- _Problem description_
Among the lines below, a stretch begins at the one with "r²SCAN+rVV10 gives ScIrGe" and ends at the one with "r²SCAN+rVV10 predicts that SrZn2Ge2". Repeat that stretch exactly, ends included.

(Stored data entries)
■ ■ ■
r²SCAN+rVV10 predicts that CuS (R-3m) has a mean atomic volume of 17 Å3/atom. As measured, CuS (P63/mmc) has a volume of 16.97 Å³/atom (diffraction).

r²SCAN+rVV10 gives Si2(CN2)N2 (Aea2) a magnetic moment of 0.0 Bohr magnetons per atom.

r2SCAN gives HgGaF4 (P2_1/c) a crystal density of 6.24 g/cm^3, an energy above the lowest-energy combination of other phases of 18 meV atom⁻¹ and a cohesive energy per atom of 3.51 eV/atom.

r2SCAN predicts that BaZn2Ge2 (I4/mmm) has a crystal density of 6.35 g/cm^3, an energy above the lowest-energy combination of other phases of -32 meV atom⁻¹, a cohesive energy per atom of 2.99 eV/atom and a N(EF) of 0.16 per eV per atom.

an independent-particle absorption spectrum (r²SCAN, shifted to HSE06's gap) predicts that NbSbO4 (Cc) (remark: by direct transitions alone, 0.22 eV above the indirect gap) has a photon energy at which the absorption coefficient reaches 1 μm⁻¹ of 3.88 eV.

r2SCAN gives Rb2NbOCl5 (I4mm) a crystal density of 3.03 g/cm^3, an energy above the lowest-energy combination of other phases of -1 meV atom⁻¹ and a cohesive energy per atom of 4.02 eV/atom.

r2SCAN gives SrMg7P (I4mm) a mean atomic volume of 24 Å3/atom.

r²SCAN+rVV10 gives ScIrGe (P-62m) a mean atomic volume of 16 Å3/atom.

r2SCAN gives Cs2PdH4 (I4/mmm) a highest zone-centre vibrational wavenumber excluding the longitudinal-optical (LO) shift of 1862 cm^-1, a frequency ω of the phonon with the highest Raman intensity of 788 cm^-1, a dS/dΩ of the strongest Raman line with ω > 50 cm⁻¹ of 243.6 10⁻⁹ per cm and steradian, a total Raman efficiency S_tot for shifts above 50 cm⁻¹ without LO lines of 588.2 10⁻⁹ per cm and steradian and a Raman peak area ratio A_strongest/A_total for non-LO modes above 50 cm⁻¹ of 41 %.

r²SCAN+rVV10 predicts that SrZn2Ge2 (I4/mmm) has a mean atomic volume of 20 Å3/atom.

r²SCAN+rVV10, averaged at 300 K predicts that rock-salt AgBr (Fm-3m) has an avg. mh* of 0.66 m0. When it is measured, the hole mass is 1.71 m_e (single crystal, polaron mass; one of two values from band anisotropy, cyclotron resonance).

r2SCAN predicts that Nb2MoGe (Ama2) has a ΔEf of -0.3 eV/atom.

r²SCAN+D4 predicts that Pt3P2S8 (P-3m1) has a crystal density of 4.81 g/cm^3 and an energy above the lowest-energy combination of other phases of 45 meV atom⁻¹.

r²SCAN+rVV10 gives KWO2N (Pmc21) a mean atomic volume of 13 Å3/atom.

PBEsol, quasi-harmonic to first order gives Na2Mo3As3 (P-6m2) a direction-averaged linear CTE at 300 K from PBEsol of 21.9 10⁻⁶/K, a Grüneisen γ (PBEsol, 300 K) of 1.19 and a PBEsol temperature derivative of pressure at constant volume at 300 K of 2.26 MPa/K.

r2SCAN gives LuCuSn (F-43m) an energy above the lowest-energy combination of other phases of -113 meV atom⁻¹ and a N(EF) of 0.14 per eV per atom.

r2SCAN predicts that NaPd3N (Pm-3m) has a calculated bandgap of 0.0 eV.

PBEsol gives Fe2P-type Pt2Ge (P-62m) (compare: structure) a GGA-PBEsol atomic volume of 15.21 Å3/atom and a formation energy calculated with the PBEsol functional of -0.377 eV/atom.

DD-r²SCANH with spin-orbit coupling gives chalcopyrite AgAlSe2 (I-42d) a calculated bandgap of 2.8 eV. Experiment gives it a band gap of 2.55 eV.

r2SCAN gives RbGaO2 (I-42d) a crystal density of 4.79 g/cm^3, an energy above the lowest-energy combination of other phases of -82 meV atom⁻¹ and a cohesive energy per atom of 4.33 eV/atom.

PBEsol gives YBe2B2C (I4/mmm) a ΔEf of -0.3 eV/atom.

r²SCAN+rVV10 gives TlSnCl3 (Cc) a crystal density of 4.80 g/cm^3, an energy above the lowest-energy combination of other phases of 28 meV atom⁻¹ and a cohesive energy per atom of 3.16 eV/atom.

r2SCAN gives MoN2H (P3m1) a mean atomic volume of 10 Å3/atom.

r²SCAN+rVV10 with independent particles and r²SCAN+rVV10's gap predicts that CsLuInAsTe2 (Cmcm) has a high-frequency dielectric constant ε∞ in the independent-particle approximation of 7.89 and a polarization anisotropy of the absorption onset of 0.62 eV.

First-principles data

[LDA] hexagonal NbSSe [P6̄m2]: D(E) averaged from about 0.2 eV below to about 0.2 eV above E_F = 0.881 states/eV per atom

Computed values

rhombohedral Al4Ni3Pt [R3, #146], Ga_Al defect (next to 6 Al, 6 Ni and 1 Pt), x_Ga = 25% by DFT (PBEsol) → average DOS within approximately ±0.4 eV of the Fermi level 0.267 states/eV per atom
trigonal ordered PbSi0.25Ge1.75 [P3m1, #156] by DFT (PBE) → average DOS within approximately ±0.4 eV of the Fermi level 0.229 states/eV per atom, PbGe2–PbSi2 mixing energy (P-6m2 endmembers as reference) 2.336 meV atom⁻¹
orthorhombic ordered TaSi0.5Ge0.5 [Pmm2, #25] by DFT (PBEsol) → average DOS within approximately ±0.4 eV of the Fermi level 0.383 states/eV per atom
■ ■ ■
- _Written solution_
r²SCAN+rVV10 gives ScIrGe (P-62m) a mean atomic volume of 16 Å3/atom.

r2SCAN gives Cs2PdH4 (I4/mmm) a highest zone-centre vibrational wavenumber excluding the longitudinal-optical (LO) shift of 1862 cm^-1, a frequency ω of the phonon with the highest Raman intensity of 788 cm^-1, a dS/dΩ of the strongest Raman line with ω > 50 cm⁻¹ of 243.6 10⁻⁹ per cm and steradian, a total Raman efficiency S_tot for shifts above 50 cm⁻¹ without LO lines of 588.2 10⁻⁹ per cm and steradian and a Raman peak area ratio A_strongest/A_total for non-LO modes above 50 cm⁻¹ of 41 %.

r²SCAN+rVV10 predicts that SrZn2Ge2 (I4/mmm) has a mean atomic volume of 20 Å3/atom.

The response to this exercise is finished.